What is needed:
What is wanted is an exact copy of the lines from the top of the listing through the line containing "proposed the step's".

Available data:
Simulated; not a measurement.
{"title": "Infrared bands before and after a step. First ligand exchange, on Si(100)-(2×1), with one OH and one H on each dimer, and every OH on the same side of the row: MoO₂Cl₂ binds at O–H and loses Cl as HCl", "sort": "first ligand exchange", "process": "Steps of this sort occur in a precursor's half-cycle of atomic layer deposition. These molecules and this surface are one of many combinations that were calculated for comparison, and need not be a working process.", "equation": "O–H* + MoO₂Cl₂ → O–MoO₂Cl* + HCl", "notation": "A star marks what is bound to the surface.", "surface": "Si(100)-(2×1), with one OH and one H on each dimer, and every OH on the same side of the row", "molecules": ["MoO₂Cl₂, dichlorodioxomolybdenum", "HCl, hydrogen chloride"], "series": [{"series": "on several surfaces: MoO₂Cl₂ binds at X–H and loses Cl as HCl", "what_changes": "the surface", "here": "Si(100)-(2×1), with one OH and one H on each dimer, and every OH on the same side of the row"}, {"series": "on Si(100)-(2×1), with one OH and one H on each dimer, and every OH on the same side of the row: MoO₂Cl₂ loses one Cl after another, the first as it arrives from the gas", "what_changes": "the number of ligands already lost", "here": 0}], "method": {"structures": "The slab was cut from the bulk crystal, with 7 atomic layers and an H-capped back. The lowest 2 layers and their H are held. The best arrangements from annealing with the learned potential PET-MAD-S were at most 0.01 eV lower in DFT. The cell has r²SCAN+rVV10's own lattice constants. A learned potential (or in a few steps a rule) proposed the step's 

0.1313, 0.0409], ["P", 0.6221, 0.882, 0.0425], ["P", 0.8851, 0.6461, 0.0398], ["In", 0.9934, 0.2546, 0.9918], ["In", 0.233, 0.9892, 0.9943], ["In", 0.0096, 0.781, 0.9892], ["In", 0.2201, 0.5109, 0.9872], ["In", 0.5185, 0.2317, 0.0146], ["In", 0.7583, 0.0028, 0.9965], ["In", 0.4772, 0.756, 0.0084], ["In", 0.7277, 0.538, 0.0075], ["N", 0.349, 0.6229, 0.616], ["Ga", 0.4105, 0.6226, 0.5613], ["N", 0.4831, 0.0805, 0.889], ["Ga", 0.4347, 0.4095, 0.9244], ["O", 0.8804, 0.6902, 0.7197], ["Ga", 0.807, 0.868, 0.9173], ["O", 0.1951, 0.7423, 0.4971], ["Ga", 0.12, 0.9162, 0.6931], ["N", 0.2807, 0.394, 0.9412], ["O", 0.6555, 0.8117, 0.5753], ["Ga", 0.5748, 0.6913, 0.7917], ["Ga", 0.0864, 0.802, 0.7713], ["O", 0.6913, 0.7554, 0.9097], ["Ga", 0.6799, 0.7998, 0.8558], ["Ga", 0.7135, 0.0951, 0.5973], ["O", 0.481, 0.9313, 0.6932], ["Ga", 0.8005, 0.2044, 0.817], ["Ga", 0.6324, 0.0736, 0.8669], ["Ga", 0.2436, 0.2028, 0.9417], ["N", 0.5915, 0.1489, 0.4717], ["O", 0.1942, 0.5739, 0.4473], ["Ga", 0.6189, 0.517, 0.5124], ["O", 0.3134, 0.9418, 0.5729], ["Ga", 0.8513, 0.805, 0.6806], ["O", 0.8781, 0.0602, 0.9399], ["O", 0.3208, 0.6334, 0.8374], ["O", 0.2859, 0.0194, 0.854], ["O", 0.2659, 0.1452, 0.5359], ["Ga", 0.3861, 0.0866, 0.5653], ["O", 0.0194, 0.5447, 0.4968], ["O", 0.9605, 0.7462, 0.7953], ["O", 0.7322, 0.8473, 0.7663], ["Ga", 0.5655, 0.3315, 0.578], ["Ga", 0.5036, 0.037, 0.6519], ["O", 0.1957, 0.4231, 0.8427], ["N", 0.3481, 0.9806, 0.7571], ["Ga", 0.8126, 0.7808, 0.573], ["O", 0.4818, 0.3306, 0.8782], ["Ga", 0.6259, 0.1819, 0.7177], ["Ga", 0.6262, 0.0329, 0.5105], ["Ga", 0.9701, 0.8795, 0.5147], ["O", 0.923, 0.8523, 0.8793], ["Ga", 0.3656, 0.9671, 0.8987], ["Ga", 0.8788, 0.3145, 0.7346], ["O", 0.0135, 0.118, 0.6666], ["Ga", 0.7963, 0.9876, 0.7577], ["N", 0.6742, 0.779, 0.686], ["O", 0.0624, 0.9599, 0.7468], ["Ga", 0.8773, 0.1258, 0.5182], ["O", 0.4934, 0.2902, 0.9564], ["N", 0.5378, 0.7522, 0.8386], ["O", 0.8822, 0.3161, 0.9448], ["O", 0.5943, 0.642, 0.9831], ["Ga", 0.4207, 0.5019, 0.6462], ["Ga", 0.0154, 0.1365, 0.6096], ["Ga", 0.9326, 0.7143, 0.8519], ["O", 0.9764, 0.4512, 0.735], ["O", 0.6474, 0.9947, 0.6341], ["O", 0.5876, 0.6503, 0.4734], ["O", 0.1206, 0.9335, 0.5187], ["Ga", 0.2437, 0.8325, 0.5397], ["O", 0.1479, 0.7574, 0.5804], ["O", 0.1854, 0.8533, 0.8102], ["O", 0.7831, 0.1995, 0.7043], ["N", 0.139, 0.6531, 0.9567], ["Ga", 0.8133, 0.7116, 0.7728], ["Ga", 0.1199, 0.1799, 0.7013], ["O", 0.3959, 0.8475, 0.4523], ["Ga", 0.6053, 0.6483, 0.7088], ["Ga", 0.8925, 0.6202, 0.5136], ["O", 0.8802, 0.6341, 0.5687], ["Ga", 0.2556, 0.9944, 0.7999], ["O", 0.7712, 0.4305, 0.7178], ["Ga", 0.3904, 0.8528, 0.7306], ["Ga", 0.1288, 0.0888, 0.5194], ["O", 0.2559, 0.2095, 0.7323], ["O", 0.5385, 0.4248, 0.4778], ["N", 0.3814, 0.1109, 0.6205], ["O", 0.6794, 0.1779, 0.9066], ["O", 0.1606, 0.3647, 0.5226], ["O", 0.0454, 0.4435, 0.9112], ["Ga", 0.5398, 0.2762, 0.8012], ["Ga", 0.2226, 0.6551, 0.7187], ["Ga", 0.1839, 0.385, 0.8937], ["N", 0.1561, 0.1322, 0.8036], ["Ga", 0.128, 0.433, 0.7262], ["O", 0.7559, 0.5225, 0.9475], ["Ga", 0.0619, 0.6013, 0.9108], ["Ga", 0.8297, 0.1967, 0.9158], ["Ga", 0.4235, 0.2569, 0.6465], ["O", 0.1112, 0.0119, 0.6031], ["Ga", 0.6085, 0.4349, 0.8676], ["Ga", 0.2273, 0.7598, 0.8518], ["N", 0.8575, 0.7704, 0.5023], ["O", 0.5895, 0.4227, 0.813], ["O", 0.2233, 0.4077, 0.7685], ["Ga", 0.2556, 0.0064, 0.626], ["O", 0.3507, 0.7282, 0.6999], ["Ga", 0.6867, 0.4361, 0.7656], ["O", 0.0067, 0.857, 0.6591], ["N", 0.0955, 0.4942, 0.6037], ["O", 0.5337, 0.535, 0.5565], ["O", 0.1258, 0.1305, 0.4657], ["O", 0.1045, 0.3282, 0.686], ["N", 0.7332, 0.9512, 0.8699], ["O", 0.7823, 0.7017, 0.8298], ["Ga", 0.1746, 0.5857, 0.5011], ["O", 0.0957, 0.681, 0.8634], ["O", 0.8703, 0.1721, 0.8638], ["O", 0.5922, 0.3015, 0.7508], ["O", 0.6433, 0.171, 0.8225], ["Ga", 0.8612, 0.4574, 0.9119], ["O", 0.0051, 0.1508, 0.5482], ["O", 0.3216, 0.0585, 0.9433], ["N", 0.8772, 0.0603, 0.7982], ["Ga", 0.0723, 0.366, 0.5658], ["O", 0.8102, 0.8002, 0.6275], ["O", 0.1065, 0.267, 0.6068], ["Ga", 0.505, 0.2747, 0.4886], ["O", 0.4838, 0.838, 0.6228], ["O", 0.8725, 0.5431, 0.6506], ["O", 0.5177, 0.7732, 0.7486], ["O", 0.4458, 0.2748, 0.543], ["O", 0.2669, 0.5612, 0.5443], ["O", 0.3518, 0.2913, 0.4728], ["O", 0.0024, 0.2084, 0.7403], ["Ga", 0.0517, 0.864, 0.6069], ["O", 0.9175, 0.0065, 0.4854], ["N", 0.5207, 0.5461, 0.9013], ["Ga", 0.3893, 0.2026, 0.8659], ["O", 0.8406, 0.8557, 0.97], ["O", 0.7569, 0.4047, 0.8757], ["N", 0.4849, 0.1644, 0.689], ["N", 0.1132, 0.1449, 0.9661], ["Ga", 0.2459, 0.2585, 0.7846], ["Ga", 0.2952, 0.2963, 0.5235], ["Ga", 0.9345, 0.5272, 0.6042], ["Ga", 0.8904, 0.0038, 0.8549], ["Ga", 0.44, 0.6739, 0.8726], ["O", 0.2165, 0.0512, 0.6837], ["Ga", 0.1605, 0.393, 0.6421], ["O", 0.7787, 0.5151, 0.5015], ["O", 0.5101, 0.5521, 0.6855], ["N", 0.3285, 0.8011, 0.8949], ["N", 0.1127, 0.8947, 0.9527], ["Ga", 0.4999, 0.8621, 0.5685], ["O", 0.5047, 0.3818, 0.6239], ["O", 0.7497, 0.0706, 0.5436], ["Ga", 0.6515, 0.8301, 0.6332], ["O", 0.5186, 0.0138, 0.5507], ["O", 0.6075, 0.1007, 0.9821], ["O", 0.6095, 0.2022, 0.603], ["O", 0.9161, 0.3965, 0.5664], ["O", 0.1363, 0.7823, 0.7205], ["O", 0.8554, 0.1109, 0.6194], ["Ga", 0.5493, 0.1555, 0.935], ["O", 0.8424, 0.9583, 0.7038], ["Ga", 0.3593, 0.7627, 0.6454], ["O", 0.3909, 0.2314, 0.8099], ["Ga", 0.4949, 0.7827, 0.4885], ["Ga", 0.6407, 0.6212, 0.9315], ["O", 0.9103, 0.6107, 0.8958], ["O", 0.6505, 0.0373, 0.7407], ["O", 0.8408, 0.2585, 0.4913], ["O", 0.3144, 0.376, 0.6505], ["O", 0.0393, 0.0391, 0.8794], ["Ga", 0.8142, 0.3767, 0.5263], ["N", 0.2381, 0.2296, 0.8864], ["N", 0.6724, 0.6034, 0.7601], ["O", 0.182, 0.5355, 0.6897], ["Ga", 0.0225, 0.0899, 0.7756], ["Ga", 0.8628, 0.0916, 0.6753], ["N", 0.4121, 0.7658, 0.5363], ["Ga", 0.0376, 0.0263, 0.9353], ["O", 0.24, 0.8638, 0.6487], ["O", 0.9375, 0.8798, 0.5686], ["Ga", 0.6185, 0.8867, 0.7231], ["Ga", 0.2326, 0.7849, 0.9429], ["N", 0.6094, 0.8974, 0.4824], ["O", 0.6658, 0.3651, 0.5395], ["O", 0.8095, 0.3258, 0.7844], ["Ga", 0.1558, 0.1189, 0.8592], ["O", 0.1841, 0.6343, 0.7712], ["Ga", 0.1983, 0.6103, 0.5932], ["Ga", 0.3556, 0.0942, 0.7187], ["O", 0.3419, 0.8354, 0.9795], ["Ga", 0.8791, 0.5387, 0.7032], ["Ga", 0.2273, 0.531, 0.8084]]}, "definitions": "The barrier for holes is the channel's valence edge less the insulator's, and that for electrons is the insulator's conduction edge less the channel's. By our own rule, the glass's valence edge passes over one filled level for every 20 anions, which in oxides usually puts it 0.2 to 0.7 eV under the highest, and with nitrogen can put it further. Its conduction edge passes over up to as many empty levels that are spread over fewer than ten atoms.", "run_times": ["r²SCAN and HSE06 on the channel's crystal in our DFT code (8 atoms): 28 s on 16 vCPUs (AMD EPYC).", "melt, quench and vibrations of the glass with PET-MAD, 6 runs (130 atoms): 6,587 to 6,992 s each on 4 vCPUs (AMD EPYC).", "r²SCAN relaxation of the glass in our DFT code, 6 runs (130 atoms): 190 to 612 s each on 16 vCPUs (AMD EPYC, Intel Xeon).", "levels of the glass in our DFT code, once with HSE06 and twice with dielectric-dependent PBE0, 6 runs (130 atoms): 542 to 1,882 s each on 16 vCPUs (AMD EPYC, Intel Xeon).", "melt and quench of the insulator on the channel with PET-MAD, 10 runs (276 atoms): 729 to 1,664 s each on 16 vCPUs (AMD EPYC, Intel Xeon).", "r²SCAN relaxation of the stack in our DFT code, 10 runs (276 atoms): 259 to 909 s each on 16 vCPUs (AMD EPYC, Intel Xeon)."]}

Response for this exercise:
Simulated; not a measurement.
{"title": "Infrared bands before and after a step. First ligand exchange, on Si(100)-(2×1), with one OH and one H on each dimer, and every OH on the same side of the row: MoO₂Cl₂ binds at O–H and loses Cl as HCl", "sort": "first ligand exchange", "process": "Steps of this sort occur in a precursor's half-cycle of atomic layer deposition. These molecules and this surface are one of many combinations that were calculated for comparison, and need not be a working process.", "equation": "O–H* + MoO₂Cl₂ → O–MoO₂Cl* + HCl", "notation": "A star marks what is bound to the surface.", "surface": "Si(100)-(2×1), with one OH and one H on each dimer, and every OH on the same side of the row", "molecules": ["MoO₂Cl₂, dichlorodioxomolybdenum", "HCl, hydrogen chloride"], "series": [{"series": "on several surfaces: MoO₂Cl₂ binds at X–H and loses Cl as HCl", "what_changes": "the surface", "here": "Si(100)-(2×1), with one OH and one H on each dimer, and every OH on the same side of the row"}, {"series": "on Si(100)-(2×1), with one OH and one H on each dimer, and every OH on the same side of the row: MoO₂Cl₂ loses one Cl after another, the first as it arrives from the gas", "what_changes": "the number of ligands already lost", "here": 0}], "method": {"structures": "The slab was cut from the bulk crystal, with 7 atomic layers and an H-capped back. The lowest 2 layers and their H are held. The best arrangements from annealing with the learned potential PET-MAD-S were at most 0.01 eV lower in DFT. The cell has r²SCAN+rVV10's own lattice constants. A learned potential (or in a few steps a rule) proposed the step's 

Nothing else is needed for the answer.